To address the aforementioned limitations, several studies have adopted complexity-centered approaches. Xin et al. [16] introduced a multi-stage, multi-topology framework that incorporates dynamic traffic complexity for probabilistic collision risk assessment. Liu et al. [17,18] used molecular dynamics simulations and radial distribution functions to quantitatively assess spatial vessel density and disorder. Sui et al. [19] employed Voronoi diagrams and complex network theory to construct models that capture both geometric and interactional traffic complexity. Further, Zhang et al. [20] explored rule-based network structures to improve situation awareness for vessel traffic service operators.

To enhance such complexity-aware frameworks, Park et al. [21] recently introduced an extended risk model tailored for Korea’s coastal waters. Their model integrates internal/external influencing variables, capturing nonlinear traffic interactions with greater accuracy. Moreover, an enhanced risk assessment framework has been proposed for congested maritime systems, using big data analytics that integrate AIS-derived behavioral patterns and network density features [22].

* _PROBLEM TO SOLVE_
According to the source passage on vessel traffic complexity, for which waters was the extended risk model introduced by Park et al. tailored?

* _DATA SEGMENT_

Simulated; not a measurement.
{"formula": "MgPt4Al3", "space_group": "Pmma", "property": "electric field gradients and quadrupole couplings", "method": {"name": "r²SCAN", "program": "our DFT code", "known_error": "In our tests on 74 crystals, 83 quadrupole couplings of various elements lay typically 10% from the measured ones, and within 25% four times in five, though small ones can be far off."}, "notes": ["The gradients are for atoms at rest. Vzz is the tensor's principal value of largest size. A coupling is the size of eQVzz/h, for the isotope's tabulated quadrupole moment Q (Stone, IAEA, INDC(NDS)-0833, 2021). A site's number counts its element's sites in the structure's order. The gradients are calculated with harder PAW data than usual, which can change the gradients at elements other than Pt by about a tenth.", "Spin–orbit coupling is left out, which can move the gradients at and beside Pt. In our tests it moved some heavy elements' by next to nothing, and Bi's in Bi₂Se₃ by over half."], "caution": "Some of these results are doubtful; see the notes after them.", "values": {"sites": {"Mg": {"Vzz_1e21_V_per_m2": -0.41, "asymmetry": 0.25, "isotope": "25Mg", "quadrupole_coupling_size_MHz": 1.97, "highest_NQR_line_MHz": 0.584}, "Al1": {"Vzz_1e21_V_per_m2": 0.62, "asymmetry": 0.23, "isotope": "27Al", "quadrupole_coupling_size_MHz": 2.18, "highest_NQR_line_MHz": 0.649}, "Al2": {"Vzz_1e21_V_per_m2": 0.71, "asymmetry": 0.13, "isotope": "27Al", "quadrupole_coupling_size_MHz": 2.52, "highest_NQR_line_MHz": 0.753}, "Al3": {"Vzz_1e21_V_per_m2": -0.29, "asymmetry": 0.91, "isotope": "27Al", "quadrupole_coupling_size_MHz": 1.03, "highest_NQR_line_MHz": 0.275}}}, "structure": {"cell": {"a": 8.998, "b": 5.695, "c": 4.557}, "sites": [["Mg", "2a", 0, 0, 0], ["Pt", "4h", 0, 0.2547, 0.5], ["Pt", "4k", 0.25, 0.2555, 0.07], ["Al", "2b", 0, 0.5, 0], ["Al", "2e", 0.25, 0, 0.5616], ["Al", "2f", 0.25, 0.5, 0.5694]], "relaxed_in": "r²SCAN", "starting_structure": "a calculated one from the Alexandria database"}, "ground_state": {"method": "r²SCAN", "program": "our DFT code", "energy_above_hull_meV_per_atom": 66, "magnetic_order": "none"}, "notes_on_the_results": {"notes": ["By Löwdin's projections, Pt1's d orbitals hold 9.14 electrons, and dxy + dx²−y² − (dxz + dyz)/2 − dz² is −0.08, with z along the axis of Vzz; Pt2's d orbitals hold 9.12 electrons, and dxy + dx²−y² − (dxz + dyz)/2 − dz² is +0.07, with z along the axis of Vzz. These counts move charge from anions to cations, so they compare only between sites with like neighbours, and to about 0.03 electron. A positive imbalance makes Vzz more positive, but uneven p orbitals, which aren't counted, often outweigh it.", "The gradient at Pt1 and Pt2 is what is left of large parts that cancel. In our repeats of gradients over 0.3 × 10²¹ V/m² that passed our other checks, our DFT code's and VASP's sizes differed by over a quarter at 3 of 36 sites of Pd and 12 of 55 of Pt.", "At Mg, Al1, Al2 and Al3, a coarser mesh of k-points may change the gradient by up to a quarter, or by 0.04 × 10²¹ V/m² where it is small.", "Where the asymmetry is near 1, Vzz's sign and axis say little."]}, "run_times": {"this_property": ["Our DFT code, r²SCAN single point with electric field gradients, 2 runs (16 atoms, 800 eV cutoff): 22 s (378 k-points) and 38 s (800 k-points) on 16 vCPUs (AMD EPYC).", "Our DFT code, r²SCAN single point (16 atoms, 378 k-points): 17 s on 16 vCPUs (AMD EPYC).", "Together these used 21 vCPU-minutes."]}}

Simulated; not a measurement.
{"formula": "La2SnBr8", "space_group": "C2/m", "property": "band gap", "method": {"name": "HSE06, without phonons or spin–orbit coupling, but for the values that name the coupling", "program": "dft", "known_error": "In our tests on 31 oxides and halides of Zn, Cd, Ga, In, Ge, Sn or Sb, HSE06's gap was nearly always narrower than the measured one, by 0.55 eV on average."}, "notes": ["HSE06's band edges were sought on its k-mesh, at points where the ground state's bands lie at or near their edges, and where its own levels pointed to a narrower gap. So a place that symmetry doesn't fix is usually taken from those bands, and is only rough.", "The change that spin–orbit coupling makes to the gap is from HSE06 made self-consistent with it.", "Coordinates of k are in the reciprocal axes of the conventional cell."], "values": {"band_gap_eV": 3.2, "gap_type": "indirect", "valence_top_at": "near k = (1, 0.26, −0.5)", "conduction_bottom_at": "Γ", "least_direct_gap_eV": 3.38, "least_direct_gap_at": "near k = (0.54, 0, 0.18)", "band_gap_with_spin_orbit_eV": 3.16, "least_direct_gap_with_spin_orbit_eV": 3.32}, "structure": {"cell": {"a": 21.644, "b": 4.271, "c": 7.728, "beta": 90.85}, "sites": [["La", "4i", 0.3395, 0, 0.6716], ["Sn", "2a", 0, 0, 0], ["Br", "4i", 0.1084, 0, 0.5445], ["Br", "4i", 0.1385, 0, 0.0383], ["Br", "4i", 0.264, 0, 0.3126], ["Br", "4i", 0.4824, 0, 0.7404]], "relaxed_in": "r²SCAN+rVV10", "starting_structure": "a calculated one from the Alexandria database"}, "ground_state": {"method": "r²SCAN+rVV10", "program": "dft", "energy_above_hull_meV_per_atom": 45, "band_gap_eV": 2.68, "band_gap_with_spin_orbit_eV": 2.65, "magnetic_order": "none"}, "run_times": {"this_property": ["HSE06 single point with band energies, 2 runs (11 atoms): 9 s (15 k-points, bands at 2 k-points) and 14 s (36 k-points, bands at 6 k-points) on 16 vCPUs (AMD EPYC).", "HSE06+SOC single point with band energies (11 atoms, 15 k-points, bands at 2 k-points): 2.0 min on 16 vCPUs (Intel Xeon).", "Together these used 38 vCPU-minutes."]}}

* _WRITTEN ANSWER_
Korea’s coastal waters